February 22, 2008
Financial Times Analyzes Pitfalls of Nonprofit-For Profit Joint Ventures in Wake of One Laptop Per Child Debacle
The Financial Times has published an interesting story regarding the problems and concerns attendant to joint ventures between for-profit and nonprofit entities.
For companies, such partnerships are a chance to boost their citizenship credentials by tackling social and environmental issues. However, both parties need to agree on ways to share the commercial benefits that result from their joint initiatives. “There will soon come a time when people become more sceptical of companies entering partnerships, and that’s the last thing you want,” says Sonila Cook, partner at Dalberg Global Development Advisors. Ms Cook believes that mechanisms are needed “by which NGOs are reassured that the companies they’re working with are not in it purely for commercial reasons but because they also want to make a difference”.

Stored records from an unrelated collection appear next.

Computed values

[r2SCAN] Rb₃P₆N₁₁ (P4₁32, no. 213): electron effective mass = 0.64 m_e
[r2SCAN] Rh4Zn3Ga (P4/mmm): theoretical band gap = 0.00 eV
[r2SCAN] ZrNi₂Ge₃ (I4/mmm, no. 139): reflectance (450 nm) = 55 %, reflectance (550 nm) = 53 %, reflectance (633 nm) = 56 %, reflectance (650 nm) = 57 %
[r²SCAN+U] NaNp₂F₉ (Pnma, no. 62): magnetisation = 0.42 T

First-principles data

We ran HSE06 on r²SCAN+rVV10 geometries on an isolated slab with 3 metal-atom layers built from bulk antipolar Pbca ZrO2 in the (011) orientation (Miller indices referred to a 10.1 × 5.3 × 5.1 Å cell, clean surface) (remark: not checked against measurements; the film left that phase as it relaxed, and what it became depends on the search; the k-mesh can miss a band edge) and found that its IP (average of both sides) is 7.90 eV, its χ (mean of both faces) is 2.50 eV and its computed band-gap energy (counting any surface states) is 5.41 eV.
We ran r²SCAN+rVV10 on a free-standing (010) slab of monoclinic (P21/c) HfO2 with 8 cation layers (clean surface) (remark: the same calculation in HSE06 missed its lab check; the k-mesh can miss a band edge) and found that its ionization energy from the bulk VBM averaged over both surfaces is 8.26 eV.
When a free-standing (001) slab of monoclinic (P21/c) Hf0.5Zr0.5O2 with 6 cation layers (Hf and Zr on alternate atomic planes, top and bottom surfaces each with 1 × (2 Cl in place of one O) per 27 Å² cell) is calculated with one-shot HSE06 on r²SCAN+rVV10 orbitals and geometries (remark: not checked against measurements; the k-mesh can miss a band edge), the ionisation potential referenced to the higher of the two faces' vacuum levels is 9.06 eV, the ionization potential (IP) at the face with the lower vacuum level is 8.65 eV, the χ (face with higher E_vac) is 4.07 eV, the electron affinity relative to the lower of the film's two vacuum levels is 3.66 eV and the computed band-gap energy (counting any surface states) is 4.99 eV.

1. SnW3Se8 (tin tungsten selenide) (Imm2, orthorhombic): WC (remark: doubtful: it includes the strain energy of another functional's geometry) formation energy -0.29 eV/atom
2. manganese sulfide (P63mc, hexagonal): r²SCAN (remark: not the ground state) magnetization M 2.50 μ_B/atom
3. B11 TiAu, under uniaxial strain of +0.8% in the [001] direction: r2SCAN-L near-Fermi-level density of states (DOS, window half-width ≈ 0.2 eV) 0.518 states/eV per atom, average Fermi velocity 4.024 10⁵ m/s, ΔE vs. the undeformed cell 0.205 meV/atom, uniaxial stress (+ tensile, − compressive) 0.608 GPa
4. gamma′-Cu3Al: EAM (force field) (remark: doubtful: it relaxed to a cell whose proportions differ from the given one's by over 8%) atomic volume 13.2 Å³ per atom
5. WS2 (P-6m2): mTASK (remark: doubtful) effective mass of electrons 0.40 m_e
6. MgHg4SeTe4 (Imm2): SOGGA calculated bandgap 0.00 eV
7. YAB (YAl3B4O12) (R32): PBEsol effective mass of electrons 1.97 m_e
8. Hf2Pt6B (Fm-3m): LDA calculated bandgap 0.00 eV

Balderdash, madam! Of course companies are in it for purely commercial reasons. The whole point of the dadgum joint venture is to harness the greedy motives of capitalists for the public good of society. And dadgummit, the U.S. IRS is far too restrictive in its approach to joint ventures. See, Revenue Ruling 98-15. Note in the quote above, the implicit and quite sensible assumption that there are inevitable commercial benefits to any "mixed race" joint venture. That's no reason to prohibit the lot of them. Adam Smith pointed out a long long time ago that private profit is the best provider of the public good. And there are some goods for which there is insufficient hope of private profit to stimulate the occurence of that good. Tax subsidies are necessary not only to remedy that "market failure," they are also economically efficient as intended substitutes for the hope of private profit. It cost less to allow an affordable housing joint venture between for-profit and nonprofit even if a few people become conspicuously wealthy than it cost to build and maintain a public housing project, for example. The real problem with the whole joint venture analysis under U.S. law is that it is being developed in context of health care involving joint ventures between what are essentially two for-profit entities, notwithstanding the nominal grant of tax exemption to one of those joint venturers. Bad facts make very bad law and hashing out the law of joint ventures in the context of health care is "bad facts." Dadgummit!